Re: [PATCH] exit: Put an upper limit on how often we can oops

From: Jann Horn
Date: Mon Nov 07 2022 - 16:49:03 EST


On Mon, Nov 7, 2022 at 10:15 PM Solar Designer <solar@xxxxxxxxxxxx> wrote:
> On Mon, Nov 07, 2022 at 09:13:17PM +0100, Jann Horn wrote:
> > +oops_limit
> > +==========
> > +
> > +Number of kernel oopses after which the kernel should panic when
> > +``panic_on_oops`` is not set.
>
> Rather than introduce this separate oops_limit, how about making
> panic_on_oops (and maybe all panic_on_*) take the limit value(s) instead
> of being Boolean?

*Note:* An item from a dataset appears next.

Li2VS6 (space group P42/mnm) was studied in ML-r2SCAN+U and HSE06, where its static permittivity equals 12. Within ML-DFT (r2SCAN), the Tb3Sc5S12(001) surface (space group P21/m) is found to have a surface energy of 0.8 J/m2. Within ML-DFT (r2SCAN), NiMg on amorphous HfO2 (remark: a learned potential made the glass; this method failed a lab check) is found to have an effective work function of 3.4 eV. The dilute limit of Cu doping in fcc Pt was studied in ML-DFT (r2SCAN), where its heat of solution from its element equals -0.4 eV. the Zn3Ag5(221) surface (space group Cmmm) was studied in ML-DFT (r2SCAN), where its adsorption energy of O by r2SCAN equals 0.5 eV. Within ML-DFT (r2SCAN), La3InSiTe7 (space group P63) is found to have a mean electron mass of 0.7 m_e. Within an ML model of a learned potential, amorphous Se-Ga-As-Te (26 at.% Ga, 19 at.% As and 14 at.% Te, balance Se) is found to have a density of 4.7 g/cm³. BaCa in contact with a-ZrO2, with 2 interfacial O atoms per nm² was studied in ML-DFT (r2SCAN) (remark: a learned potential made the glass), where its unrelaxed work of separation equals 3.4 J/m². the junction between β-Ga2O3 and β-Al1.25In0.5Ga0.25O3, pseudomorphic on β-Al0.25Ga1.75O3(010) was studied in an ML model of a dielectric-dependent hybrid with spin–orbit coupling (remark: this method failed a lab check), where its electron barrier from the first layer into the second equals 0.4 eV. FeTaO4 (space group P2/c) was studied in ML-hybrid DFT (HSE06), where its electronic permittivity equals 5.3. Within ML-DFT (r2SCAN), the (101) surface of Y2MoO6 (space group I-42m) (from the bulk band edges) is found to have an ionization energy of 6.8 eV. the Pd(100)–ML Sb2Te3 interface was studied in ML-r2SCAN+rVV10, where its unrelaxed work of separation equals 2.4 J/m². Within ML-DFT (r2SCAN), Tc10Ir2Ru3W (space group R-3m) is found to have a shear modulus of 163 GPa. A dilute Zn solute in Ir (space group Fm-3m) was studied in ML-DFT (r2SCAN), where its heat of solution from its element equals -0.2 eV. Li2AgPaS4 (space group P2/m) was studied in ML-hybrid DFT (HSE06), where its predicted band gap equals 1.5 eV. Within ML-r2SCAN+rVV10, amorphous Pt52Zr24Mg24 oxide (remark: a learned potential made the glass) is found to have a Young's modulus of 99 GPa. Within ML-r2SCAN+U, MgMn3TeIrO9 (space group P-3) (remark: without LO-TO splitting) is found to have a top optical phonon of 694 cm-1. Within ML-r2SCAN with HSE06 band edges, a N vacancy defect in AlN (space group P63mc) (remark: further charges may be stable) is found to have a transition level above valence band (0/-1) of 4.8 eV. CaB8O11(OHg)4 (space group P21) was studied in ML-DFT (r2SCAN), where its predicted band gap equals 2.7 eV. Within ML-r2SCAN with HSE06 band edges, WB2 on 3C-SiC(001) (remark: this method failed a lab check) is found to have an electron barrier of 0.6 eV. the ZrSnGe(30-2) surface (space group C2/m) was studied in ML-DFT (r2SCAN), where its work function equals 4.3 eV. Within ML-r2SCAN+rVV10, SrAg2(CO3)2 (space group Pnma) is found to have a hole mass of 3.0 m_e. Within ML-DD-RSH-CAM, antisite P on the Cs sublattice in Cs2SrP2O7 (space group C2/c) (remark: further charges may be stable) is found to have a transition level above valence band (0/-1) of 7.1 eV. Within ML-DFT (r2SCAN), Y2NiAs (space group Amm2) is found to have a shear modulus of 53 GPa.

I think this would preserve the current behavior at
> panic_on_oops = 0 and panic_on_oops = 1, but would introduce your
> desired behavior at panic_on_oops = 10000. We can make 10000 the new
> default. If a distro overrides panic_on_oops, it probably sets it to 1
> like RHEL does.
>
> Are there distros explicitly setting panic_on_oops to 0? If so, that
> could be a reason to introduce the separate oops_limit.
>
> I'm not advocating one way or the other - I just felt this should be
> explicitly mentioned and decided on.

I think at least internally in the kernel, it probably works better to
keep those two concepts separate? For example, sparc has a function
die_nmi() that uses panic_on_oops to determine whether the system
should panic when a watchdog detects a lockup.